Debtors argue that the amounts tendered were correct. Debtors argue that the Plan does not call for "equal" annual payments, and that the amount they tendered conforms to what this Court has allowed in In re Jesko, Case 12-03-18306 (Bankr. D. N.M.). It is true that in Jesko this Court entered an Order that calculated the first installment on a 15 year class payment at "(a) one fifteenth of the principal amount of the claim, plus (b) interest accrued on the principal amount of the claim through [the first due date]." See Order on Motion of Bank of America to Enforce Terms of Plan and to Surrender Property, No. 12-03-18306, doc 124 (Bankr. D. N.M. July 16, 2007). However, the Plan in that case provided that the Bank's claim be paid "in equal annual installments, beginning after the Effective Date, over a fifteen year term, with interest accruing at the rate of 8.0% per annum from the Effective Date." See Order Modifying and Confirming Chapter 12 Plan, No. 12-03-18306, doc 100 (Bankr. D. N.M. February 22, 2007). (Emphasis added.) Jesko is distinguishable because that case called for "equal" annual installments which is not true for this Plan, as Debtors point out. Debtors' Brief on Issue of Confirmed Plan Ambiguity, doc 65, at 4-6. Even ifJesko were on point, the amounts tendered bear no relationship to the formula set out in Jesko. For example, Class 5 is being paid over ten years; under Jesko 10% of the principal, $5,654.61, plus interest thereon, would have been due on August 31, 2007 for class 5 alone. The total amount tendered by Debtors in this case on all three claims was less than $2,000.00. The Court therefore does not need to decide whether the language in the Plan should be construed to call for annual principal reductions, as inJesko, or equal annual payments. Whichever it calls for, the Debtors did not comply with the Plan and are in default.
MOTION TO MODIFY
Debtors have moved to modify the Plan to "resolve the dispute" with NMBT. Doc 58; section 1229. Because chapter 12 was modeled in large part on chapter 13, cases construing chapter 13 provisions provide guidance for deciding issues in chapter 12 cases. In re Martin, 130 B.R. 951, 955-56 (Bankr. N.D. Iowa 1991).
[W]hen a bankruptcy court is faced with a motion for modification pursuant to §§ 1329(a)(1) or (a)(2), the bankruptcy court must first determine if the debtor experienced a substantial and unanticipated change in his post-confirmation financial condition. This inquiry will inform the bankruptcy court on the question of whether the doctrine of res judicata prevents modification of the confirmed plan. If the change in the debtor's financial condition was either insubstantial or anticipated, or both, the doctrine of res judicata will prevent the modification of the confirmed plan. However, if the debtor experienced both a substantial and unanticipated change in his post-confirmation financial condition, then the bankruptcy court can proceed to inquire whether the proposed modification is limited to the circumstances provided by § 1329(a). If the proposed modification meets one of the circumstances listed in § 1329(a), then the bankruptcy court can turn to the question of whether the proposed modification complies with § 1329(b)(1).

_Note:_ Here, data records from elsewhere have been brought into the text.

Relaxed structures from a DFT study of the reaction SiHSiH3(g) + H* → SiH2(SiH3)* (insertion in a surface bond) at a surface Si atom at a step's edge on H-covered Si(001)-2×1 with unrebonded SB steps

They can include metastable forms and reference structures, such as a clean host or a free molecule. Learned potentials proposed many of the starting structures, and made any amorphous part.

A slab (H104Si206), relaxed in r2SCAN+rVV10 with the first 128 atoms held:
310
Lattice="15.3748 0 0 0 30.7495 0 0 0 27.5" pbc="T T F"
H 1.922 0.789 6
H 5.766 0.789 6
H 9.609 0.789 6
H 13.453 0.789 6
H 1.922 3.055 6
H 5.766 3.055 6
H 9.609 3.055 6
H 13.453 3.055 6
H 1.922 4.633 6
H 5.766 4.633 6
H 9.609 4.633 6
H 13.453 4.633 6
H 1.922 6.899 6
H 5.766 6.899 6
H 9.609 6.899 6
H 13.453 6.899 6
H 1.922 8.476 6
H 5.766 8.476 6
H 9.609 8.476 6
H 13.453 8.476 6
H 1.922 10.742 6
H 5.766 10.742 6
H 9.609 10.742 6
H 13.453 10.742 6
H 1.922 12.32 6
H 5.766 12.32 6
H 9.609 12.32 6
H 13.453 12.32 6
H 1.922 14.586 6
H 5.766 14.586 6
H 9.609 14.586 6
H 13.453 14.586 6
H 1.922 16.164 6
H 5.766 16.164 6
H 9.609 16.164 6
H 13.453 16.164 6
H 1.922 18.43 6
H 5.766 18.43 6
H 9.609 18.43 6
H 13.453 18.43 6
H 1.922 20.007 6
H 5.766 20.007 6
H 9.609 20.007 6
H 13.453 20.007 6
H 1.922 22.273 6
H 5.766 22.273 6
H 9.609 22.273 6
H 13.453 22.273 6
H 1.922 23.851 6
H 5.766 23.851 6
H 9.609 23.851 6
H 13.453 23.851 6
H 1.922 26.117 6
H 5.766 26.117 6
H 9.609 26.117 6
H 13.453 26.117 6
H 1.922 27.695 6
H 5.766 27.695 6
H 9.609 27.695 6
H 13.453 27.695 6
H 1.922 29.961 6
H 5.766 29.961 6
H 9.609 29.961 6
H 13.453 29.961 6
Si 1.922 1.922 6.968
Si 5.766 1.922 6.968
Si 9.609 1.922 6.968
Si 13.453 1.922 6.968
Si 1.922 5.766 6.968
Si 5.766 5.766 6.968
Si 9.609 5.766 6.968
Si 13.453 5.766 6.968
Si 1.922 9.609 6.968
Si 5.766 9.609 6.968
Si 9.609 9.609 6.968
Si 13.453 9.609 6.968
Si 1.922 13.453 6.968
Si 5.766 13.453 6.968
Si 9.609 13.453 6.968
Si 13.453 13.453 6.968
Si 1.922 17.297 6.968
Si 5.766 17.297 6.968
Si 9.609 17.297 6.968
Si 13.453 17.297 6.968
Si 1.922 21.14 6.968
Si 5.766 21.14 6.968
Si 9.609 21.14 6.968
Si 13.453 21.14 6.968
Si 1.922 24.984 6.968
Si 5.766 24.984 6.968
Si 9.609 24.984 6.968
Si 13.453 24.984 6.968
Si 1.922 28.828 6.968
Si 5.766 28.828 6.968
Si 9.609 28.828 6.968
Si 13.453 28.828 6.968
Si 0 1.922 8.327
Si 3.844 1.922 8.327
Si 7.687 1.922 8.327
Si 11.531 1.922 8.327
Si 0 5.766 8.327
Si 3.844 5.766 8.327
Si 7.687 5.766 8.327
Si 11.531 5.766 8.327
Si 0 9.609 8.327
Si 3.844 9.609 8.327
Si 7.687 9.609 8.327

N 4.683 10.203 12.857
N 9.595 10.212 12.874
Al 0.329 3.888 14.683
N 2.221 3.87 14.683
Al 5.237 3.87 14.675
N 7.148 3.861 14.688
Al 0.324 7.037 14.667
N 2.226 7.036 14.681
Al 5.238 7.036 14.67
N 7.14 7.036 14.681
Al 0.328 10.185 14.683
N 2.22 10.203 14.684
Al 5.237 10.203 14.675
N 7.148 10.212 14.688
Al 2.773 2.288 15.566
N 4.665 2.288 15.601
Al 7.676 2.288 15.605
Al 2.787 5.457 15.584
N 4.687 5.452 15.592
Al 7.69 5.455 15.585
N 9.594 5.455 15.591
Al 2.787 8.616 15.585
N 4.687 8.621 15.592
Al 7.69 8.618 15.585
N 9.594 8.617 15.591
N 9.623 2.288 15.711
Si 0.34 2.288 17.415
N 2.12 2.288 17.416
Al 5.23 2.288 17.416
N 7.12 2.288 17.416
N 7.15 5.445 17.422
Al 0.327 5.459 17.395
N 2.219 5.452 17.416
Al 5.238 5.452 17.415
Al 0.327 8.615 17.396
N 2.219 8.621 17.416
Al 5.238 8.621 17.415
N 7.151 8.628 17.422
N 9.623 3.769 18.267
Al 2.772 3.889 18.34
N 4.664 3.862 18.322
Al 7.676 3.855 18.321
Al 2.784 7.037 18.332
N 4.686 7.036 18.324
Al 7.689 7.037 18.334
N 9.596 7.036 18.322
Al 2.772 10.186 18.339
N 4.664 10.21 18.322
Al 7.676 10.218 18.321
N 9.623 10.304 18.268
N 7.147 3.868 20.14
N 7.146 10.205 20.14
Al 0.327 3.854 20.171
N 2.22 3.867 20.15
Al 5.235 3.869 20.159
Al 0.326 7.036 20.157
N 2.227 7.036 20.151
Al 5.235 7.037 20.161
N 7.138 7.037 20.152
Al 0.327 10.22 20.172
N 2.22 10.206 20.15
Al 5.234 10.204 20.159
N 9.595 5.444 21.042
N 9.595 8.629 21.042
Al 2.788 2.288 21.074
N 4.686 2.288 21.065
Al 7.69 2.288 21.071
N 9.592 2.288 21.067
Al 2.783 5.455 21.07
N 4.683 5.45 21.062
Al 7.692 5.454 21.064
Al 2.783 8.618 21.07
N 4.683 8.623 21.062
Al 7.691 8.619 21.064
Al 0.323 2.288 22.916
N 2.218 2.288 22.889
Al 5.236 2.288 22.912
N 7.132 2.288 22.888
Al 0.321 5.451 22.903
N 2.216 5.453 22.886
Al 5.237 5.453 22.908
N 7.134 5.452 22.884
Al 0.321 8.622 22.903
N 2.216 8.62 22.886
Al 5.237 8.62 22.908
N 7.134 8.621 22.884
Al 2.762 3.872 23.79
N 4.69 3.871 23.788
Al 7.675 3.871 23.789
N 9.603 3.872 23.785
Al 2.761 7.037 23.787
N 4.69 7.037 23.785
Al 7.674 7.037 23.784
N 9.602 7.037 23.776
Al 2.762 10.202 23.79
N 4.69 10.202 23.788
Al 7.675 10.202 23.789
N 9.603 10.201 23.785

The defect with the wall at one place (Al107N108Si, charge +1), relaxed in r2SCAN+rVV10:
216
Lattice="9.8285 0 0 0 9.4973 0 -0.001 1.5844 24.7418" pbc="T T T"
N 2.674 2.286 0.961
Al 4.604 2.286 0.961
N 7.591 2.286 0.961
Al 9.519 2.286 0.964
N 2.675 5.452 0.958
Al 4.604 5.452 0.959
N 7.59 5.452 0.959
Al 9.518 5.452 0.961
N 2.675 8.617 0.958
Al 4.604 8.617 0.96
N 7.59 8.617 0.959
Al 9.518 8.617 0.961
Al 2.13 0.702 1.84
Al 7.044 0.703 1.839
Al 2.13 3.87 1.84
Al 7.044 3.869 1.839
Al 2.13 7.035 1.839
Al 7.043 7.035 1.838
N 0.233 0.7 1.864
N 5.148 0.702 1.859
N 0.233 3.871 1.863
N 5.147 3.869 1.859
N 0.233 7.035 1.863
N 5.147 7.035 1.858
N 2.682 0.701 3.686
Al 4.584 0.703 3.68
N 7.6 0.701 3.685
Al 9.5 0.701 3.684
N 2.682 3.871 3.686
Al 4.584 3.869 3.68
N 7.6 3.871 3.685
Al 9.5 3.871 3.684
N 2.684 7.035 3.683
Al 4.585 7.035 3.678
N 7.598 7.035 3.684
Al 9.497 7.035 3.682
N 0.227 2.286 4.598
Al 2.131 2.286 4.586
N 5.141 2.286 4.596
Al 7.044 2.286 4.584
N 0.227 5.462 4.618
Al 2.133 5.455 4.588
N 5.14 5.453 4.601
Al 7.043 5.452 4.583
N 0.227 8.608 4.618
Al 2.133 8.614 4.588
N 5.139 8.617 4.601
Al 7.043 8.618 4.583
N 2.683 2.286 6.425
Al 4.585 2.286 6.414
N 7.596 2.286 6.425
Al 9.499 2.287 6.411
Al 9.494 5.435 6.427
N 2.675 5.462 6.432
Al 4.586 5.453 6.419
N 7.602 5.453 6.428
N 2.675 8.608 6.432
Al 4.586 8.617 6.419
N 7.602 8.617 6.428
Al 9.494 8.636 6.427
N 0.229 0.705 7.336
Al 2.133 0.705 7.33
N 5.135 0.702 7.336
Al 7.036 0.707 7.329
N 0.229 3.868 7.336
Al 2.133 3.868 7.33
N 5.135 3.871 7.336
Al 7.036 3.866 7.329
Al 2.147 7.035 7.349
N 5.158 7.035 7.346
Al 7.05 7.035 7.311
N 0.2 7.035 7.455
Al 9.495 0.709 9.14
Al 9.495 3.865 9.141
N 2.672 0.695 9.166
Al 4.585 0.702 9.159
N 7.603 0.702 9.161
N 2.672 3.878 9.166
Al 4.585 3.871 9.159
N 7.603 3.871 9.161
N 2.702 7.035 9.161
Al 4.593 7.035 9.16
N 7.702 7.036 9.161
Si 9.483 7.036 9.16
N 0.2 5.554 10.012
N 0.199 8.517 10.012
N 0.226 2.286 10.067
Al 2.133 2.287 10.079
N 5.136 2.286 10.069
Al 7.039 2.287 10.077
Al 7.05 5.436 10.084
Al 2.147 5.468 10.066
N 5.157 5.46 10.067
Al 2.146 8.603 10.066
N 5.158 8.61 10.067
Al 7.05 8.636 10.085
N 2.684 2.287 11.897
Al 4.587 2.286 11.906
N 7.596 2.286 11.896
Al 9.496 2.287 11.902
N 2.676 5.455 11.885
Al 4.588 5.454 11.904
N 7.602 5.455 11.896
Al 9.495 5.47 11.917
N 2.676 8.616 11.885
Al 4.588 8.617 11.904
N 7.602 8.615 11.895
Al 9.495 8.601 11.917
N 0.227 3.879 12.787
Al 2.131 3.869 12.809
N 5.139 3.873 12.807
Al 7.039 3.868 12.815
N 0.23 7.035 12.812
Al 2.132 7.035 12.816
N 5.136 7.035 12.81
Al 7.035 7.035 12.819
N 0.227 10.192 12.787
Al 2.131 10.201 12.809
N 5.139 10.198 12.807
Al 7.039 10.203 12.816
N 2.688 3.871 14.629
N 7.606 3.87 14.631
Al 9.501 3.872 14.648
N 2.69 7.035 14.633
N 7.604 7.035 14.634
N 2.688 10.199 14.629
N 7.606 10.2 14.631
Al 9.501 10.199 14.648
Al 4.585 3.87 14.653
Al 4.586 7.035 14.658
Al 9.499 7.035 14.661
Al 4.585 10.2 14.653
N 0.22 2.287 15.521
Al 2.148 2.287 15.529
N 5.132 2.287 15.53
Al 7.061 2.287 15.532
N 0.219 5.452 15.53
Al 2.147 5.452 15.534
N 5.132 5.452 15.533
Al 7.06 5.452 15.535
N 0.219 8.619 15.53
Al 2.147 8.619 15.534
N 5.132 8.619 15.533
Al 7.06 8.619 15.535
Al 0.316 2.287 17.442
N 2.245 2.287 17.429
Al 5.232 2.287 17.447
N 7.161 2.287 17.431
Al 0.317 5.452 17.447
N 2.246 5.452 17.432
Al 5.231 5.452 17.449
N 7.16 5.452 17.433
Al 0.317 8.619 17.448
N 2.246 8.618 17.433
Al 5.231 8.619 17.449
N 7.16 8.618 17.434
Al 2.791 3.869 18.325
N 4.687 3.869 18.333
Al 7.705 3.869 18.326
N 9.602 3.869 18.331
Al 2.791 7.035 18.326
N 4.687 7.035 18.334
Al 7.705 7.035 18.326
N 9.602 7.035 18.332
Al 2.791 10.202 18.325
N 4.687 10.202 18.333
Al 7.705 10.202 18.326
N 9.602 10.202 18.331
Al 0.333 3.869 20.168
N 2.235 3.869 20.157
Al 5.247 3.87 20.168
N 7.149 3.87 20.157
Al 0.333 7.036 20.168
N 2.235 7.036 20.157
Al 5.248 7.036 20.169
N 7.149 7.036 20.158
Al 0.333 10.202 20.168
N 2.235 10.202 20.157
Al 5.247 10.202 20.168
N 7.149 10.202 20.157
Al 2.79 2.287 21.067
N 4.692 2.287 21.075
Al 7.705 2.287 21.067
N 9.606 2.287 21.075
Al 2.79 5.452 21.067
N 4.692 5.452 21.075
Al 7.705 5.452 21.067
N 9.606 5.452 21.075
Al 2.79 8.619 21.067
N 4.692 8.619 21.075
Al 7.705 8.619 21.067
N 9.606 8.619 21.074
Al 0.334 2.287 22.91
N 2.23 2.287 22.899
Al 5.248 2.287 22.91
N 7.144 2.288 22.9
Al 0.334 5.453 22.91
N 2.23 5.453 22.899
Al 5.248 5.452 22.91
N 7.145 5.452 22.9
Al 0.334 8.619 22.909
N 2.23 8.619 22.899
Al 5.248 8.619 22.91
N 7.144 8.619 22.899
Al 2.774 3.87 23.788
N 4.702 3.87 23.801
Al 7.689 3.87 23.789
N 9.618 3.87 23.803
Al 2.774 7.036 23.787
N 4.703 7.036 23.799
Al 7.688 7.036 23.788
N 9.618 7.036 23.8
Al 2.774 10.202 23.787
N 4.703 10.202 23.799
Al 7.688 10.201 23.788
N 9.617 10.201 23.801

The defect with the wall at one place (Al107N108Si, charge +1), relaxed in r2SCAN+rVV10:
216
Lattice="9.8285 0 0 0 9.4973 0 -0.001 1.5844 24.7418" pbc="T T T"
N 2.662 2.287 0.953
Al 4.591 2.287 0.959
N 7.577 2.287 0.952
Al 9.505 2.287 0.959
N 2.662 5.453 0.953
Al 4.591 5.453 0.958
N 7.577 5.452 0.952
Al 9.506 5.453 0.959
N 2.662 8.619 0.952
Al 4.591 8.619 0.958
N 7.577 8.619 0.952
Al 9.506 8.619 0.958
Al 2.117 0.704 1.836
Al 7.031 0.704 1.836
Al 2.117 3.87 1.837
Al 7.031 3.87 1.837
Al 2.117 7.036 1.836
Al 7.031 7.036 1.835
N 0.221 0.704 1.853
N 5.135 0.704 1.853
N 0.221 3.87 1.855
N 5.135 3.87 1.854
N 0.221 7.036 1.853
N 5.135 7.036 1.852
N 2.672 0.704 3.678
Al 4.574 0.704 3.679
N 7.587 0.704 3.677
Al 9.488 0.704 3.68
N 2.672 3.87 3.679
Al 4.574 3.87 3.68
N 7.587 3.87 3.679
Al 9.489 3.87 3.683
N 2.672 7.036 3.677
Al 4.574 7.036 3.679
N 7.587 7.036 3.676
Al 9.488 7.036 3.68
N 0.215 2.285 4.599
Al 2.117 2.286 4.579
N 5.129 2.286 4.595
Al 7.03 2.287 4.578
N 0.215 5.455 4.599
Al 2.116 5.454 4.579
N 5.129 5.454 4.595
Al 7.031 5.454 4.578
N 0.216 8.619 4.598
Al 2.118 8.619 4.578
N 5.128 8.619 4.595
Al 7.029 8.619 4.575
N 2.675 2.284 6.421
Al 4.573 2.286 6.422
N 7.591 2.286 6.42
Al 9.485 2.286 6.425
N 2.675 5.457 6.421
Al 4.573 5.455 6.422
N 7.591 5.455 6.42
Al 9.486 5.454 6.425
N 2.676 8.619 6.422
Al 4.574 8.619 6.422
N 7.591 8.619 6.415
Al 9.484 8.619 6.42
N 0.196 0.697 7.336
Al 2.13 0.703 7.301
N 5.121 0.703 7.321
Al 7.049 0.702 7.297
N 0.205 3.87 7.317
Al 2.135 3.87 7.299
N 5.117 3.87 7.315
Al 7.045 3.87 7.297
N 0.196 7.044 7.336
Al 2.13 7.038 7.301
N 5.121 7.037 7.321
Al 7.049 7.039 7.297
Al 0.309 0.721 9.227
N 2.225 0.704 9.222
Al 5.223 0.704 9.216
N 7.162 0.694 9.219
Al 0.306 3.871 9.21
N 2.234 3.871 9.217
Al 5.22 3.871 9.212
N 7.147 3.871 9.215
Al 0.309 7.021 9.227
N 2.225 7.037 9.222
Al 5.223 7.038 9.216
N 7.162 7.047 9.219
Al 2.786 2.291 10.094
N 4.681 2.285 10.111
Al 7.69 2.289 10.093
N 9.586 2.29 10.112
Al 2.786 5.451 10.094
N 4.681 5.456 10.111
Al 7.69 5.452 10.093
N 9.587 5.451 10.112
Al 2.774 8.619 10.075
N 4.66 8.619 10.12
Al 7.678 8.619 10.115
N 9.618 8.619 10.233
Al 0.329 2.293 11.917
N 2.219 2.286 11.933
Al 5.239 2.286 11.936
N 7.15 2.279 11.937
Al 0.329 5.448 11.917
N 2.219 5.455 11.933
Al 5.239 5.455 11.936
N 7.149 5.463 11.937
Si 0.343 8.619 11.938
N 2.121 8.619 11.934
Al 5.232 8.619 11.937
N 7.12 8.619 11.931
Al 2.782 3.87 12.848
N 4.685 3.871 12.84
Al 7.687 3.871 12.849
N 9.595 3.87 12.839
N 4.664 7.045 12.838
Al 7.675 7.052 12.836
N 9.623 7.137 12.785
N 9.623 10.101 12.785
N 4.664 10.194 12.838
Al 7.674 10.187 12.837
Al 2.771 7.018 12.856
Al 2.771 10.22 12.856
Al 0.327 3.871 14.673
N 2.227 3.871 14.668
Al 5.236 3.871 14.676
N 7.139 3.871 14.668
N 2.22 7.04 14.667
Al 5.236 7.038 14.675
N 7.147 7.039 14.656
Al 0.329 7.053 14.688
Al 0.329 10.186 14.688
N 2.22 10.199 14.667
Al 5.236 10.201 14.675
N 7.147 10.2 14.656
Al 2.781 2.289 15.591
N 4.683 2.285 15.578
Al 7.689 2.288 15.585
N 9.595 2.279 15.559
Al 2.781 5.452 15.591
N 4.683 5.457 15.578
Al 7.689 5.454 15.585
N 9.595 5.463 15.559
Al 2.786 8.62 15.595
N 4.686 8.62 15.581
Al 7.688 8.62 15.592
N 9.592 8.62 15.583
Al 0.32 2.286 17.413
N 2.222 2.287 17.406
Al 5.236 2.287 17.418
N 7.14 2.286 17.404
Al 0.32 5.457 17.413
N 2.222 5.455 17.406
Al 5.236 5.455 17.418
N 7.14 5.455 17.404
Al 0.322 8.62 17.425
N 2.224 8.62 17.408
Al 5.235 8.62 17.422
N 7.138 8.62 17.407
Al 2.777 3.871 18.329
N 4.681 3.871 18.321
Al 7.691 3.871 18.327
N 9.594 3.871 18.312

Murphy v. O'Donnell (In re Murphy), 474 F.3d 143, 150 (4th Cir. 2007) (construing an identical provision in Chapter 13). Debtors do not allege any change in their post-confirmation financial condition. In fact, the only thing Debtors seek to modify is the terms of their payment arrangement with NMBT, under which they are in default. The Motion to Modify should be denied.